Manchester Muslims Reach Out To Those Hurt By Racist Portland Stabber June 2, 2017

Manchester Muslims Reach Out To Those Hurt By Racist Portland Stabber

Religious leaders from across the Muslim community in Manchester sent a heartwarming letter to those who lost loved ones in the racially motivated attack against African Americans and Muslims on a train in Portland, Oregon.


Jeremy Christian, who frequently expressed racist and anti-LGBT sentiments on his Facebook page, stabbed three people in their necks on a train in Portland, killing two of them. The confrontation occurred after he was verbally abusing two African-Americans, one of whom was in traditional Muslim garb.

In the letter, the Manchester Muslims tell the victims’ families that “Your sons are our sons” and “Your brothers are our brothers.” The group is, of course, still dealing with its own issues surrounding the death of 22 people at an Ariana Grande concert.

Today, the world needs people like your sons. Heroes from all backgrounds and faiths who stand up for love, unity, and the dignity of humankind. Heroes who prove that those who try to spread hate, evil, and division, will not win.

In a moment of extreme division, the Muslim leaders in Manchester decided to reach out to anyone affected by the stabbings of Taliesin Namkai-Meche (23), Rick Best (53), and Micah Fletcher (21) on a MAX train in Portland. Namkai-Meche and Best didn’t survive.

The letter continues:

Rick, Taliesin and Micah — your sons, brothers, and friends — have proven that very point through their actions, compassion and courage.

They were the embodiment of the best values of humanity.

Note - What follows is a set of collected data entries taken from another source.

# Surrogate-model predictions

We ran ML-DFT (r2SCAN) on Zr₆AuGa (I4/mmm) and found that its E_f is -0.29 eV atom⁻¹.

Approximate values from a learned model for possibly hypothetical materials:

## tetragonal B28 Ca7 Nb6 Ru28 Zr1 in #123
ML-DFT (r2SCAN) results
predicted energy band gap: 0.00 eV

## silicon-boron-carbon-hydrogen glass (38 at.% Si, 5 at.% B, 46 at.% C and 11 at.% H, ρ = 2.181 g/cm³)
ML-r2SCAN+rVV10 results
remark: a learned potential made the glass
elastic modulus (E): 172 GPa

## single-layer arsenene in contact with AuIn2 (111)
ML-r2SCAN+rVV10 with HSE06 band edges results
remark: this method failed a lab check
Schottky barrier to the conduction band: 0.66 eV

## tetragonal Sn (110) deposited on cubic C (110)
ML-r2SCAN+rVV10 with HSE06 band edges results
remark: this method failed a lab check
Schottky barrier to the conduction band: 4.24 eV

## tetragonal gallium sesquiselenide (Ga2Se3) in #127, (110) surface plane
ML-DFT (r2SCAN) results
ionization potential: 5.89 eV

## tetragonal B1 Nb9 Sc5 Te12 (310) surface in #87
ML-DFT (r2SCAN) results
specific surface energy: 0.48 J m⁻²

## trigonal N4 Nb1 Ti3 in #164, neutral Nb vacancy defect, at the Nb-rich extreme
ML-DFT (r2SCAN) results
formation energy E_f: 1.37 eV

## Ta0.66La0.18Si0.12Ti0.04O2.24 glass
ML-r2SCAN+rVV10 results
remark: a learned potential made the glass
formation energy per atom: -3.18 eV atom⁻¹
## MgHg [Pm-3m]
ML-r²SCAN results
modulus of rigidity (G): 16.1 GPa

## Sc7CoI12 [P2221]
ML-r²SCAN+rVV10 results
modulus of rigidity (G): 15.4 GPa

## lanthanum polonide [Fm-3m]
ML-r²SCAN results
modulus of rigidity (G): 18.9 GPa

## Ca2TiCo4As3 [P-4m2]
ML-r²SCAN results
modulus of rigidity (G): 63 GPa

## MgCN2 [Cc]
ML-r²SCAN results
modulus of rigidity (G): 30.7 GPa

## Ti3InN [Cmmm]
ML-r²SCAN results
modulus of rigidity (G): 71 GPa

## ZnFeCo4O6 [P-6m2]
ML-r²SCAN results
modulus of rigidity (G): 55 GPa

## Bi6Mo2TeO18 [Pc]
ML-r²SCAN results
modulus of rigidity (G): 45.4 GPa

Ba5 Bi2 S6 Te2 in P-3m1 was studied in ML-r2SCAN and r2SCAN+rVV10, where its ε_∞ equals 7.46.

Co1 F6 Ni1 Zn1 in P-31c was studied in ML-r2SCAN+U, where its predicted band gap equals 3.91 eV.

compound & space group & system & theory & remark & result \\
\hline
Pnma Ni$_2$Ge(001) contact to P6$_3$/mmc InGaO$_3$(10$\bar{1}$2) & - & - & ML-r²SCAN+rVV10 with HSE06 band edges & this method failed a lab check & electron barrier 0.0 eV \\
In0.5625Ga0.4375As/AlAs0.5625P0.4375 on Al0.4375Ga0.5625As(001) & - & - & ML-HSE06 + spin-orbit coupling & this method failed a lab check & electron barrier from the first layer into the second 0.3 eV \\
amorphous Te$_{0.57}$Pb$_{0.25}$Bi$_{0.13}$Ti$_{0.05}$O$_{1.685}$ & - & - & ML-r²SCAN with HSE06's shift & a learned potential made the glass; this method failed a lab check & estimated Tauc gap 3.5 eV \\
Ga7BC4S4 & C2/c & (110) surface, from the bulk band edges & ML-HSE06 hybrid DFT & - & ionization potential 5.9 eV \\
amorphous Ge$_{38}$Sb$_{31}$Te$_{31}$ & - & - & ML-r²SCAN with HSE06's shift & a learned potential made the glass; this method failed a lab check & estimated Tauc gap 0.3 eV \\
amorphous Sb$_{11}$Si$_{19}$Te$_{70}$ & - & - & ML-r²SCAN+D3 & a learned potential made the glass & formation energy 0.0 eV/atom \\
P6$_3$/mmc BN(0001)/P4$_2$/mnm MgF$_2$(110) stack & - & - & ML-r²SCAN+rVV10 with HSE06 band edges & - & valence offset (film less substrate) 4.9 eV \\
amorphous Lu$_{0.7}$Hf$_{0.3}$ON$_{0.43}$ gate dielectric on 4H-SiC & - & - & ML-r²SCAN with hybrid band edges & a learned potential made the glass; this method failed a lab check & electron barrier -0.1 eV \\
orthorhombic Hf$_4$Al$_2$Ni$_5$P$_4$ & Imm2 & - & ML-DFT (PBEsol) & - & bulk modulus 177 GPa \\
monoclinic CaSr$_2$WO$_6$ & - & - & ML-r2SCAN meta-GGA & - & mean electron effective mass 1.1 electron masses \\
tetragonal Y$_2$TaFe$_5$B$_2$ & P4/mbm & - & ML-r2SCAN meta-GGA & - & plasma frequency 2.4 eV \\
Hf2Ga3 on Ga2AsP(001) & - & - & ML-r2SCAN meta-GGA & - & interface energy 0.7 J/m² \\
Mn2ZnPd7RuAu4 & Pm & - & ML-r2SCAN meta-GGA & - & plasma frequency 3.5 eV \\
POClF2 & Pnma & (110) surface & ML-r²SCAN+rVV10 & - & surface energy 0.1 J/m² \\
triclinic Cs$_6$TlGaSb$_4$ & P$\bar{1}$ & - & ML-r2SCAN meta-GGA & - & electronic permittivity 6.4 \\
hexagonal Lu$_6$SiPd$_2$ & P$\bar{6}$2m & - & ML-r2SCAN meta-GGA & - & shear modulus 26 GPa \\
monoclinic CuMnP$_2$O$_7$ & C2 & - & ML-HSE06 hybrid DFT & - & electronic permittivity 3.3 \\
monoclinic Ba$_2$Ag$_3$Au & Cm & - & ML-r2SCAN meta-GGA & - & bulk modulus 40 GPa \\
amorphous Ta$_{0.51}$Bi$_{0.23}$La$_{0.18}$Zr$_{0.08}$O$_{2.05}$ & - & - & ML-r²SCAN with HSE06's shift & a learned potential made the glass; this method failed a lab check & estimated Tauc gap 4.3 eV \\
Fm$\bar{3}$m CaF$_2$(111) with a Fm$\bar{3}$m TbAs(100) overlayer & - & - & ML-r²SCAN+rVV10 & this method failed a lab check & work of separation 0.7 J/m² \\
Rb2TeS2 & Cmc21 & - & ML-r²SCAN+rVV10 & - & shear modulus 12 GPa \\
I4/mmm WSi2(101) on F-43m CdTe(111)B & - & - & ML-r²SCAN+rVV10 & this method failed a lab check & work of separation 1.2 J/m² \\
tetragonal PdNb$_2$O$_6$ & P4$_2$/mnm & - & ML-r²SCAN+U & - & estimated band gap 1.4 eV \\
cubic Ca$_6$HfO$_8$ & Fm$\bar{3}$m & W$_{Hf}$ defect & an ML model of the study of a defect (r²SCAN, against HSE06's band edges, with one trapped carrier's self-interaction removed) & further charges may be stable & defect's formation energy in mid-gap, under the growth that favours it 0.0 eV \\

Predictions of a model fitted to DFT for known or invented materials (not calculations)

Within ML-r2SCAN+rVV10, Ra3In2MoO9 (space group P-3m1) is found to have an estimated E_g of 2.14 eV.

{"compound": "monoclinic Mg2ZnCuSi4O12", "space_group": "C2/c", "method": "ML-DFT (r2SCAN)", "m*h,∥c [m₀]": 7.8}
# Machine-learning estimates for known or invented materials (not first-principles results)

When Ir15In (Pm-3m) is calculated with ML-r2SCAN meta-GGA, the modulus of elasticity in shear is 200 GPa.
When Fm-3m ZrC(100) on R-3m Ba2NF(10-14) is calculated with ML-r²SCAN+rVV10 with HSE06 band edges (remark: this method failed a lab check), the n-type SBH is 0.6 eV.
When monoclinic NaSrCaSiO4F (#14) is calculated with ML-r2SCAN meta-GGA, the clamped-ion dielectric permittivity ε(∞) is 2.7.
We ran ML-r2SCAN meta-GGA on trigonal K3GdV2O8 (#164) and found that its estimated Eg is 3.8 eV.
We ran ML-HSE06 hybrid DFT on H at an interstitial site in monoclinic NaVO2F2 (#4) (remark: further charges may be stable) and found that its (+/0) CTL above the VBM is 2.5 eV.
We ran ML-r2SCAN meta-GGA on amorphous Si60Al30Sc10 oxide (remark: a learned potential made the glass) and found that its energy of formation is -3.0 eV per atom.
When a Fe dopant on a Zn site in cubic Zn2Ti3O8 (#212) is calculated with ML-HSE06 hybrid DFT (remark: further charges may be stable), the (+/0) CTL above the VBM is 3.0 eV.
When 1L-InSe in contact with TiN (110) is calculated with ML-r²SCAN+rVV10, the ideal work of separation (unrelaxed) is 2.4 J/m^2.
When rhombohedral Ca2SrFeN3 (#148) is calculated with ML-r2SCAN meta-GGA, the formation energy is -0.9 eV per atom.
When orthorhombic CaGeN2 (#61) is calculated with ML-r2SCAN meta-GGA, the static dielectric constant is 17.
When interstitial O in Bi6SO12 (R-3) is calculated with ML-r²SCAN with HSE06 band edges (remark: further charges may be stable), the acceptor ionization energy (0/-) is 1.1 eV.
When Ag3SnY3Se8 (R-3m) is calculated with ML-HSE06 hybrid DFT, the estimated Eg is 0.5 eV.
When Pm-3m HoRh(110) on I4/mmm La2O2Te(102) is calculated with ML-r²SCAN+rVV10 with HSE06 band edges (remark: this method failed a lab check; 4f levels left out), the n-type SBH is 1.1 eV.
We ran ML-HSE06 hybrid DFT on trigonal C7H9Te3O4 (#157) and found that its estimated Eg is 1.5 eV.
When SrZrMoN4 (P21/m) is calculated with ML-r2SCAN meta-GGA, the electron effective mass is 1.3 m_0.
We ran ML-r2SCAN meta-GGA on the (5 1 1) surface of orthorhombic FeGa2Ge (#63) and found that its work function is 4.4 eV.
When tetragonal MoNi6Sn4 (#139) is calculated with ML-r2SCAN meta-GGA, the estimated Eg is 0.0 eV.
We ran ML-r2SCAN meta-GGA on MnPd6In5 (Fm-3m) and found that its estimated Eg is 0.0 eV.
We ran ML-r2SCAN meta-GGA on the (1 0 -1) surface of monoclinic HfSc2Ti2Ag5 (#11) and found that its γ_surf is 1.4 J/m^2.
When a neutral Se-site vacancy in rhombohedral Y8PTe4Se3 (#166) (Se-rich) is calculated with ML-r²SCAN+rVV10, the energy of formation is 4.8 eV.
We ran ML-r²SCAN+rVV10 on a-Al–La–Sr–O–N (17.8 at.% Al, 17.8 at.% La, 7.8 at.% Sr, 47.6 at.% O and 9.1 at.% N) (remark: a learned potential made the glass) and found that its material density is 4.9 g/cm^3.
We ran ML-RPBE on the (0 0 1) surface of monoclinic K4AsS7 (#8) and found that its RPBE adsorption energy of H is 0.2 eV.
When a neutral S-site vacancy in monoclinic La5BiS4 (#12) (S-rich) is calculated with ML-r²SCAN+rVV10, the energy of formation is 5.1 eV.
We ran ML-HSE06 + SOC on Al0.6875Ga0.3125N/In0.3125Al0.375Ga0.3125N on MgO(0001) (remark: this method failed a lab check) and found that its conduction band offset (second layer relative to the first layer) is -1.2 eV.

Our hearts were already filled with sorrow and grief for the twenty-two innocent victims who died in our city, Manchester. Twenty-two lives taken by hatred and cowardice.

The pain for your loved ones adds a heavy weight to that grief.

This is exactly what I’d like to see more of: cooperation between communities. A friendly letter, a simple gesture from a group dealing with similar issues, might go a long way.

This group of religious leaders has shown us that, despite the fact that may they share a religion with the Manchester bomber, they do not condone his actions or similar acts of destruction. They are as appalled by the suicide bomber, and by similar killing sprees, as the rest of us.